Basically, becoming a mom meant basically starting over as far as community goes. My best friends arent moms yet, and while we are still close it is hard to get together. Losing my coworkers has been hard...i was so used to having people around all the time, i didnt realize how hard it was going to be to be alone all the time.

I have a couple acquaintences that are sahms that i see occasionally, but we haven't really become good friends yet. Its hard to get together because of different schedules, and we do get together i spend the entire time chasing my dare devil and dont even really get to chat with anyone because i am constantly making sure he isnt flinging himself off of a piece of playground equipment.

I also feel pretty crappy around my friends who work full time..my kid sleeps a lot during the day still and i have a lot of time to read about whatever is going on developmentally. I also studied child development in college and have worked with kids all my life, so i have a pretty good working understanding of child behavior and usually have suggestions when friends ask for advice. but i always seem like i come off as a know it all.
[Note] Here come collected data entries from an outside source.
{"compound": "NaBaHfBiO6", "space_group": "F-43m, No. 216", "method": "HSE06@PBE", "calculated smallest valence-to-conduction band gap at the same k-point [eV]": 3.239}
{"compound": "hexagonal Ge2Bi2Te5", "space_group": "P-3m1", "system": "-1.5% biaxial strain in the (0001) plane, other dimensions held", "method": "rev-vdW-DF2", "calculated smallest valence-to-conduction band gap at the same k-point [eV]": 0.537}
{"compound": "Ti2Si2N4SO", "space_group": "Cm, No. 8", "system": "biaxially strained by -1.5% in the (001) plane", "method": "DFT-LDA", "calculated smallest valence-to-conduction band gap at the same k-point [eV]": 2.015}
{"compound": "K2TaSbO6", "space_group": "P4/mmm, No. 123", "method": "HSE06@PBE", "calculated smallest valence-to-conduction band gap at the same k-point [eV]": 2.608}
{"compound": "Sn3GeO4", "space_group": "C2/m, No. 12", "method": "DFT-LDA", "calculated smallest valence-to-conduction band gap at the same k-point [eV]": 1.892}
{"compound": "YInAlN3", "space_group": "Imm2, No. 44", "method": "HSE06@PBE", "calculated smallest valence-to-conduction band gap at the same k-point [eV]": 2.253}
{"compound": "Mg2CdZnO4", "space_group": "P4/mmm, No. 123", "method": "r2SCAN meta-GGA", "calculated smallest valence-to-conduction band gap at the same k-point [eV]": 2.977}
{"compound": "HfZrO4", "space_group": "Pc, No. 7", "method": "HSE06@PBE", "calculated smallest valence-to-conduction band gap at the same k-point [eV]": 6.251}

{"compound": "AlAuV2", "space_group": "P4/mmm, #123", "method": "DFT (r2SCAN)", "magnetization M [μB/atom]": 0.0}
{"compound": "CrCdF6", "space_group": "R-3, #148", "method": "r2SCAN+U", "magnetization M [μB/atom]": 0.2}
{"compound": "NpHgK2O6", "space_group": "C2/m, #12", "method": "DFT (r2SCAN)", "magnetization M [μB/atom]": 0.1}
{"compound": "NpIn2TlCl6", "space_group": "C2/m, #12", "method": "r2SCAN+U", "magnetization M [μB/atom]": 0.4}
{"compound": "FeScGe2", "space_group": "Pbam, #55", "method": "DFT (r2SCAN)", "magnetization M [μB/atom]": 0.0}
{"compound": "MnRh2Si", "space_group": "P4/mmm, #123", "method": "DFT (r2SCAN)", "magnetization M [μB/atom]": 0.0}
{"compound": "HfCr2MgS6", "space_group": "R3, #146", "method": "DFT (r2SCAN)", "magnetization M [μB/atom]": 0.6}
{"compound": "Bi3Ca2Sr3", "space_group": "P63/mcm, #193", "method": "r2SCAN+rVV10", "magnetization M [μB/atom]": 0.1}
{"compound": "V3TiS8", "space_group": "P63mc, #186", "method": "DFT (r2SCAN)", "magnetization M [μB/atom]": 0.2}
{"compound": "Ni21Lu2B6", "space_group": "Fm-3m, #225", "method": "DFT (r2SCAN)", "magnetization M [μB/atom]": 0.0}
{"compound": "Eu2CN2F2", "space_group": "P-3m1, #164", "method": "DFT (r2SCAN)", "magnetization M [μB/atom]": 2.0}
{"compound": "bastnäsite (CeCO3F)", "method": "r2SCAN+U", "magnetization M [μB/atom]": 0.2}
{"compound": "Ba2NpO10P2", "space_group": "C2/m, #12", "method": "DFT (r2SCAN)", "magnetization M [μB/atom]": 0.1}
{"compound": "Ce2CS", "space_group": "R-3m, #166", "method": "DFT (r2SCAN)", "magnetization M [μB/atom]": 0.0}
{"compound": "Ni2Ce3B2N3", "space_group": "I4/mmm, #139", "method": "DFT (r2SCAN)", "magnetization M [μB/atom]": 0.2}
{"compound": "Ta2NiBa3O9", "space_group": "P-3m1, #164", "method": "r2SCAN+U", "magnetization M [μB/atom]": 0.0}
{"compound": "PdF2", "space_group": "P21/c, #14", "method": "r2SCAN+rVV10", "magnetization M [μB/atom]": 0.0}
{"compound": "SnFeTl2Cl6", "space_group": "P-1, #2", "method": "r2SCAN+U+rVV10", "magnetization M [μB/atom]": 0.0}
{"compound": "YPa2O6", "space_group": "Immm", "method": "DFT (r2SCAN)", "magnetization M [μB/atom]": 0.1}
{"compound": "UAgLi2Br8", "space_group": "P-1, #2", "method": "r2SCAN+U", "magnetization M [μB/atom]": 0.0}
{"compound": "NbCo4Ga", "space_group": "F-43m", "method": "DFT (r2SCAN)", "magnetization M [μB/atom]": 1.0}
{"compound": "EuTiB2O6", "space_group": "R-3, #148", "method": "DFT (r2SCAN)", "magnetization M [μB/atom]": 0.7}
{"compound": "PaScI6", "space_group": "C2/m, #12", "method": "r2SCAN+rVV10", "magnetization M [μB/atom]": 0.0}
{"compound": "VZnSn4", "space_group": "P4/mcc", "method": "DFT (r2SCAN)", "magnetization M [μB/atom]": 0.0}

I dont mean to, and nobody has ever said anything to make me feel like they think that, but i worry about giving that impression. I have a pretty clean house and have time to cook dinner every day....i feel like that is part of my job and one of the benefits of being home. But i feel like i have to hide those things from others, as if it might make the feel like i "have it all together" and they "dont".
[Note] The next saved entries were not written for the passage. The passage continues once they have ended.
Calculated properties

Q: What does GGA-PBEsol give for CrMnB4 [Pmmm] (lattice fixed to that of NbMnB4)?
A: The net magnetic moment is 0.25 μB/atom.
Calculated properties

According to DFT (LDA), Ge3 Ni1 Pt1 (#156) (remark: doubtful: it includes the strain energy of another functional's geometry) has an E$_f$ of -0.1 eV per atom.

At the DFT-r2SCAN level, KBaSnNbO6 (F-43m) shows an E$_f$ of -2.7 eV per atom.

At the PBE+U level, Ca1 Cr2 O10 P2 (#70) shows an E$_f$ of -2.6 eV per atom.

At the LAK level, Cu3 Ni3 Sb2 (#25) (remark: doubtful: it includes the strain energy of another functional's geometry) shows an E$_f$ of 0.1 eV per atom.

DFT results

When the AlN(10-10) [P6_3mc]/CaGa2As2(10-14) [R-3m] heterointerface is calculated with r²SCAN+rVV10 with HSE06 band edges, the VBO (AlN relative to CaGa2As2) is -3.40 eV and the CBO (AlN relative to CaGa2As2) is 1.84 eV. When the AlGaAs2(112) [P-4m2] [zincblende (110)]/ZnGeAs2(110) [I-42d] heterointerface, fit 2 is calculated with HSE (remark: not checked against measurements), the VBO (AlGaAs2 relative to ZnGeAs2) is -0.33 eV and the CBO (AlGaAs2 relative to ZnGeAs2) is 0.39 eV. When the OsAs2(101) [Pnnm]/InGaAs2(100) [P-4m2] [zincblende (110)] heterointerface is calculated with r²SCAN+rVV10 with HSE06 band edges, the VBO (OsAs2 relative to InGaAs2) is -0.14 eV and the CBO (OsAs2 relative to InGaAs2) is 0.55 eV. When the 4H SiC(10-10)/CaSO4(001) [Cmcm] heterointerface is calculated with r²SCAN+rVV10 with HSE06 band edges, the VBO (SiC relative to CaSO4) is 3.23 eV and the CBO (SiC relative to CaSO4) is -1.84 eV. When I-42d CdSnAs2(100) on F-43m CdS(100), fit 2 is calculated with r²SCAN+rVV10 (remark: not checked against measurements), the VBO (CdSnAs2 relative to CdS) is 0.89 eV and the CBO (CdSnAs2 relative to CdS) is -0.62 eV. We ran HSE on the CuInSe2(110) [I-42d]/InGaAs2(112) [P-4m2] [zincblende (110)] heterointerface, fit 2 (remark: not checked against measurements) and found that its VBO (CuInSe2 relative to InGaAs2) is -0.24 eV and its CBO (CuInSe2 relative to InGaAs2) is -0.09 eV. We ran r²SCAN+rVV10 with HSE06 band edges on the SrCu2O2(100) [I4_1/amd]/Rb2Se(111) [Fm-3m] heterointerface and found that its VBO (SrCu2O2 relative to Rb2Se) is 0.31 eV and its CBO (SrCu2O2 relative to Rb2Se) is 0.77 eV. When the ZnCr2O4(100) [Fd-3m]/Ba2NF(10-14) [R-3m] heterointerface is calculated with r²SCAN+rVV10 with HSE06 band edges, the VBO (ZnCr2O4 relative to Ba2NF) is -1.64 eV and the CBO (ZnCr2O4 relative to Ba2NF) is 0.78 eV. We ran r²SCAN+rVV10 with HSE06 band edges on Pmc21 ScAlN2(010) [wurtzite (10-10)] on P4/mmm K2PdCl4(111) and found that its VBO (ScAlN2 relative to K2PdCl4) is 1.96 eV and its CBO (ScAlN2 relative to K2PdCl4) is 3.12 eV. When P31c Si3N4(10-10) on Pnma Sb2S3(100) is calculated with r²SCAN+rVV10 with HSE06 band edges, the VBO (Si3N4 relative to Sb2S3) is -0.47 eV and the CBO (Si3N4 relative to Sb2S3) is 3.89 eV. We ran r²SCAN+rVV10 with HSE06 band edges on the BiO2(100) [C2/c]/LaInO3(110) [Pnma] heterointerface and found that its VBO (BiO2 relative to LaInO3) is 0.23 eV and its CBO (BiO2 relative to LaInO3) is -1.81 eV. When the GaP(110) [F-43m]/AlInP2(112) [P-4m2] [zincblende (110)] heterointerface, fit 2 is calculated with r²SCAN+rVV10 with dielectric-dependent hybrid r²SCAN band edges (remark: not checked against measurements), the VBO (GaP relative to AlInP2) is 0.18 eV and the CBO (GaP relative to AlInP2) is 0.11 eV.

Any suggestions? When does this get better? How did you find friends? Am i crazy that being a sahm is mind numbingly boring sometimes and not at all like i thout it was going to be? I know i am incredibly lucky to have the option to be home, and it makes me feel like crap that i am struggling so much when this is what i have always wanted to do. I feel like i am wasting so much time sitting on the couch watching netflix and browsing the internet while lo sleeps, and honestly I am going stir crazy. Does this get better or worse with a second kid?